The rainy season (tsuyu) typically arrives in Kyoto around early June and runs through mid-July. Rainfall is not constant — it comes in slow, grey drizzles and occasional heavier downpours rather than all-day storms. Mornings are often clear. The dampness, though, does something to the city’s temple gardens that no other season can replicate: moss turns an almost electric green, stone lanterns bead with water, and the air smells like cedar and wet earth. Saihō-ji, the moss garden temple that requires advance written application for entry, looks genuinely otherworldly in June. The effort to get in feels more proportionate when you’re not sharing it with several hundred other visitors.

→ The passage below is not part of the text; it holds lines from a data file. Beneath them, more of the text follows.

Computed properties of Mg2Rh4ZnSi (P4/mmm)

This crystal was derived from Mg2Rh4GaSi (P4/mmm; itself a constructed crystal) by replacing Ga by Zn.

How was it computed?
Our DFT code relaxed the cell in r2SCAN, with our DFT code's soft PAW datasets, plane waves to 500 eV, Gaussian smearing of 0.1 eV. A copy was also relaxed with PBEsol (our DFT code) and the machine-learned potential MACE-MPA-0.

Computing times, on virtual CPUs of a shared AMD EPYC server
Method | k-points | One run
r2SCAN (our DFT code) | 10×10×7 | 66 s on 1 CPU
PBEsol (our DFT code) | 10×10×7 | 37 s on 1 CPU
r2SCAN+rVV10 (VASP) | 10×10×7 | not given
HSE06 (our DFT code) | 8×8×6 | 47 s on 6 CPUs
MACE-MPA-0 | n/a | under 1 s on 1 CPU
PBEsol+DMFT (w2dynamics) | 10×10×8 | not given
One run is the wall time to compute the 8-atom cell from scratch, at fixed geometry with those k-points, plus any analysis of its bands, orbitals and charges, which differs between methods. DMFT's k-points and times are for primitive cells, which can have fewer atoms, and one run covers its bands and all the iterations of its loop.

The resistivity is only the part that phonons cause in a perfect, ordered crystal, by the Boltzmann equation with harmonic phonons and no thermal expansion. In tests, half of 74 compounds measured 1.1 to 2 times r2SCAN's value, or 1.2 to 2.1 times PBEsol's, in part from their defects. A quarter measured more, carbides often several times as much, and a few about a third less than was computed. The mean over directions is the inverse of the mean conductivity, and is near a polycrystal's value.

Where are the atoms?
The crystal is tetragonal (P4/mmm). Its primitive cell in extended XYZ format, in Å:
8
Lattice="4.23 0 0 0 4.23 0 0 0 6.0388" pbc="T T T"
Mg 0 0 0
Mg 2.115 2.115 3.019
Si 2.115 2.115 0
Zn 0 0 3.019
Rh 0 2.115 1.445
Rh 0 2.115 4.594
Rh 2.115 0 1.445
Rh 2.115 0 4.594

What is known of its stability?
At 0 K, r2SCAN finds no imaginary vibration in a supercell of 144 atoms.

What does the calculation predict?
Property | r2SCAN | PBEsol | MACE-MPA-0
Formation energy (eV/atom) | −0.685 | −0.638 | −0.653
Volume per atom (Å³) | 13.51 | 13.40 | 13.97
Resistivity from phonons at 300 K (mean over directions), in μΩ cm | 4.71 | 4.76 | n/a
Bulk modulus (GPa) | n/a | 179 | 157

It has no band gap in r2SCAN, and the states at the Fermi level are mainly Rh d. It has none in HSE06 either. Local-orbital optB88-vdW in the program CP2K has no result, as it failed a test of convergence. Dynamical mean-field theory (PBEsol+DMFT in w2dynamics; U = 4.5 eV and J = 0.67 eV on Rh d) describes the paramagnet at 600 K. Such results depend on U and J. The paramagnet is a Fermi liquid. It has a mass enhancement of 1.1 and no large unscreened d moment.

Computed properties of Lu3BiSb2O6 (C2/m)

Lu3BiSb2O6 was derived from LuBiO2 (R-3m) by replacing 66.7% of the Bi by Sb in an ordered pattern.

How was it computed?
We optimised the atoms and lattice with plane-wave r2SCAN, keeping the symmetry. For comparison we relaxed it with PBEsol and the machine-learned potential SevenNet-0.

Computing times, on virtual CPUs of a shared AMD EPYC server
Method | k-points | One run
r2SCAN | 6×6×4 | 1.7 min on 1 CPU
PBEsol | 6×6×4 | 71 s on 1 CPU
HSE06 | 6×6×4 | 1.7 min on 6 CPUs
SevenNet-0 | n/a | under 1 s on 1 CPU
One run is the wall time to compute the 12-atom cell from scratch, at fixed geometry with those k-points, plus any analysis of its bands, orbitals and charges, which differs between methods.

The density of states is a broadened average over interpolated bands, and can be 20% or more from the value at the Fermi level itself. A review of the runs doubts the density of states from r2SCAN, PBEsol and HSE06, as the k-mesh, or the interpolation on it, may be too coarse.

What does the calculation predict?
Method | Formation energy (eV/atom) | Volume per atom (Å³) | Bulk modulus (GPa) | Density of states within 0.4 eV of E_F (states/eV per atom)
r2SCAN | −2.532 | 17.02 | n/a | 0.17
PBEsol | −2.394 | 16.79 | 121 | 0.18
SevenNet-0 | −2.405 | 17.54 | n/a | n/a

It has no band gap in r2SCAN, and the states at the Fermi level are mainly Sb p and Bi p. It has none in HSE06 either. With 8×8×6 k-points in place of 6×6×4, r2SCAN gives a density of states within 0.4 eV of E_F of 0.15 states/eV per atom.

What is known of its stability?
At 0 K, SevenNet-0 finds it unstable, with imaginary vibration at the zone centre (down to 150i cm⁻¹).

Where are the atoms?
The crystal is monoclinic, C2/m (No. 12), with a = 5.878 Å, b = 10.274 Å, c = 7.036 Å, β = 106.0°. Its sites are O 8j (0.387, 0.3321, 0.160), 4i (0.383, 0, 0.152); Lu 4g (0, 0.3333, 0), 2a (0, 0, 0); Sb 4h (0, 0.1763, 1/2); Bi 2d (0, 1/2, 1/2).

Cubic MgCd3Ir4Rh4Al4 from first principles

MgCd3Ir4Rh4Al4 was modelled from MgIrRhAl (F-43m) by replacing 75% of the Mg by Cd in an ordered pattern.

Method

Accommodation prices drop noticeably in June compared to peak season, and popular sites become walkable again. Arashiyama’s bamboo grove — so photographed that the image has become almost abstract — can actually be experienced as a place rather than a photo opportunity. The light through rain clouds is flat and soft, which, practically speaking, makes for better photography than the harsh midday sun of August.

What you lose

Some things are genuinely less good. Humidity climbs, and wearing a light linen shirt feels ambitious by early afternoon. A few smaller outdoor festivals are clustered around the drier shoulder months. If you’re planning around seeing the Gion Matsuri processions, those fall in July — so June gives you the mood without the main event.

Getting the logistics right

A fold-flat travel umbrella is more useful than a rain jacket here — you’ll be removing shoes to enter buildings constantly, and a jacket becomes a thing to manage. Staying in Higashiyama rather than around Kyoto Station puts you within walking distance of Nanzen-ji, Chion-in, and Maruyama Park without needing to plan around transport delays caused by rain.

The ryokan rates in June are genuinely lower. A room that costs significantly more in November becomes accessible, which changes the entire character of a stay — moving from rushing between sights to actually sitting in a garden while rain hits the gravel.

Whether that trade-off makes sense depends entirely on what you’re going to Kyoto for. But if the answer involves temples, quiet, and some version of the city that doesn’t require elbowing for a sightline, the calculation is fairly clear.